Monday, 25 January 2010

Let's hear it for the boyz

As JLS get ready to release their third single (despite it feeling like they've been around since 1997), it's worth sparing a thought for some of the other boybands who are still diligently beavering away, but without the benefit of rock-hard abs to help them shift units.

First up is Boyzone, a group so resolutely unthreatening they could have replaced their last CD insert with a knitting pattern. They've had a tough few months since the death of little Stephen Gately, and have won the hearts of the nation by being unafraid to publicly grieve for their fallen comrade. But when you're in the middle of a big comeback, the work doesn't stop, so the lads are bravely soldiering on.

Their new single, 'Gave It All Away', received its first airplay last week and somewhat hauntingly features Stephen's last recorded vocals as he sings the line "I will learn to live before I die". Just in case that isn't enough to get you reaching for the tissues, the video shows the remaining foursome remembering their impish pal and struggling to write notes of condolence.

The problem is, their grief is a little too real, too palpable. When we're so used to seeing moments of faux emotion and crocodile tears, there's something deeply unnerving about seeing four grown men sobbing so hard they can barely concentrate on their close-up.

No-one can deny that they're really feeling Stephen's loss. Still, it's a little weird that they're willing to share their pain so publicly in what amounts to little more than a three-minute ad for their new product.

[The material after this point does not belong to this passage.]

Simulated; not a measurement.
{"material": "CuAu", "structure_type": "space group P4/mmm", "space_group": "P4/mmm (123)", "method": "Plane-wave PAW DFT, on a perfect, fully ordered crystal. r²SCAN, PBEsol and RPBE each relaxed it at 0 K within its space group, and searched its primitive cell for a lower electronic or magnetic state. Each keeps its own lattice. The main method is r²SCAN, whose lattice and moments any further method takes, with no such search. Spin–orbit coupling is left out unless it's named. The linearised Boltzmann equation was solved with harmonic phonons and their couplings from density-functional perturbation theory. It leaves out thermal expansion, anharmonicity, defects, and scattering by other electrons or by spins. A mean resistivity is that of the mean conductivity. A mean free path is the Fermi surface's ρλ over the resistivity, unless it's weighted by the current.", "lab_check": "This method missed its lab check. At room temperature the main method differed from the measured phonon-limited resistivities of 9 compounds by a factor of 1.7 on average. Studies of one compound can differ by 70%. It differed from 16 less certain values, most of which include defects' resistance, by a factor of 1.9 on average (15 too low).", "conventional_cell_by_method": {"r²SCAN": {"a_A": 2.8636, "c_A": 3.5432}, "PBEsol": {"a_A": 2.8138, "c_A": 3.5899}, "RPBE": {"a_A": 2.9069, "c_A": 3.6649}}, "primitive_cell_in_r²SCAN": {"vectors_A": [[2.8636, 0.0, 0.0], [0.0, 2.8636, 0.0], [0.0, 0.0, 3.5432]], "fractional_sites": [["Cu", 0.0, 0.0, 0.0], ["Au", 0.5, 0.5, 0.5]]}, "doubts": ["Some of these results are doubtful; see the notes after them."], "by_method": {"RPBE": {"resistivity_uohm_cm": {"295 K": {"along a": 3.29, "along c": 3.56, "mean": 3.38}, "373 K": {"along a": 4.19, "along c": 4.54, "mean": 4.3}, "673 K": {"along a": 7.65, "along c": 8.26, "mean": 7.84}}, "at_295_K": {"mean_free_path_nm": {"along a": 24.0, "along c": 26.0}, "current_weighted_mean_free_path_nm": {"along a": 25.7, "along c": 27.1}}, "on_the_0_K_Fermi_surface": {"electron_phonon_coupling": 0.211, "transport_coupling": {"along a": 0.21, "along c": 0.209}, "log_mean_phonon_meV": 9.12, "squared_plasma_energy_eV2": {"along a": 70.2, "along c": 64.5}}}}, "no_result_at_295_K": {"r²SCAN": "Its harmonic phonons have imaginary modes, of up to 2.3i meV, beside which the resistivity has no converged value. With any such modes left out, the bulk's mean came to 3.13 µΩ cm at 295 K, which may be far off.", "PBEsol": "Its harmonic phonons have imaginary modes, of up to 1.3i meV, beside which the resistivity has no converged value. With any such modes left out, the bulk's mean came to 3.14 µΩ cm at 295 K, which may be far off.", "r²SCAN with spin–orbit coupling": "Its harmonic phonons have imaginary modes, of up to 1.6i meV, beside which the resistivity has no converged value. With any such modes left out, the bulk's mean came to 3.68 µΩ cm at 295 K, which may be far off."}, "no_result_at_373_K": {"r²SCAN": "Its harmonic phonons have imaginary modes, of up to 2.3i meV, beside which the resistivity has no converged value. With any such modes left out, the bulk's mean came to 3.99 µΩ cm at 373 K, which may be far off.", "PBEsol": "Its harmonic phonons have imaginary modes, of up to 1.3i meV, beside which the resistivity has no converged value. With any such modes left out, the bulk's mean came to 4 µΩ cm at 373 K, which may be far off.", "r²SCAN with spin–orbit coupling": "Its harmonic phonons have imaginary modes, of up to 1.6i meV, beside which the resistivity has no converged value. With any such modes left out, the bulk's mean came to 4.7 µΩ cm at 373 K, which may be far off."}, "no_result_at_673_K": {"r²SCAN": "Its harmonic phonons have imaginary modes, of up to 2.3i meV, beside which the resistivity has no converged value. With any such modes left out, the bulk's mean came to 7.26 µΩ cm at 673 K, which may be far off.", "PBEsol": "Its harmonic phonons have imaginary modes, of up to 1.3i meV, beside which the resistivity has no converged value. With any such modes left out, the bulk's mean came to 7.28 µΩ cm at 673 K, which may be far off.", "r²SCAN with spin–orbit coupling": "Its harmonic phonons have imaginary modes, of up to 1.7i meV, beside which the resistivity has no converged value. With any such modes left out, the bulk's mean came to 8.56 µΩ cm at 673 K, which may be far off."}, "mean_resistivity_at_295_K": {"over_copper's_in_the_same_functional": {"RPBE": 1.81}}, "notes_on_the_results": {"doubts": ["Its lattice has imaginary harmonic phonons at 295 K in r²SCAN, PBEsol and r²SCAN with spin–orbit coupling, of up to 2.3i meV. Whether the real crystal keeps this structure wasn't calculated."]}, "run_times": ["r²SCAN relaxation of the crystal, with a search for lower electronic states, in the DFT code (2 atoms): 25 s on 32 vCPUs (AMD EPYC).", "PBEsol relaxation of the crystal, with a search for lower electronic states, in the DFT code (2 atoms): 21 s on 32 vCPUs (AMD EPYC).", "RPBE relaxation of the crystal, with a search for lower electronic states, in the DFT code (2 atoms): 23 s on 32 vCPUs (AMD EPYC).", "r²SCAN phonons and phonon-limited resistivity, in the DFT code, 3 runs (2 atoms): 37 to 113 s each on one H100.", "PBEsol phonons and phonon-limited resistivity, in the DFT code (2 atoms): 214 s on 32 vCPUs (AMD EPYC 9755).", "RPBE phonons and phonon-limited resistivity, in the DFT code, 2 runs (2 atoms): 210 to 260 s each on 32 vCPUs (AMD EPYC 9755, Intel Xeon).", "r²SCAN with spin–orbit coupling phonons and phonon-limited resistivity, in the DFT code, 2 runs (2 atoms): 526 to 1,783 s each on 32 vCPUs (AMD EPYC, Intel Xeon).", "PBEsol phonons and phonon-limited resistivity, in the DFT code (2 atoms): 33 s on one H100."]}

Westlife have also been in the news lately, creating a different kind of media fuss by running the risk of giving their fans seizures. Back in the sixties, boybands regularly knocked out hundreds of women at a time, like they were bystanders in a Pepé Le Pew cartoon. But whereas the Beatles could anaesthetise half of Wembley thanks to their raw, edgy virility, the danger posed by Westlife is more of a standard health and saftey concern.

According to complaints logged with Ofcom, the X-Factor "broke broadcasting regulations with the Irish boyband's lights display because it could potentially have triggered epileptic seizures in viewers. A light effect was used five times faster that the safe recommended level. Three viewers complained to Ofcom about the flashing images used on the show."

It's not known how many people complained to Ofcom regarding everything else about their performance.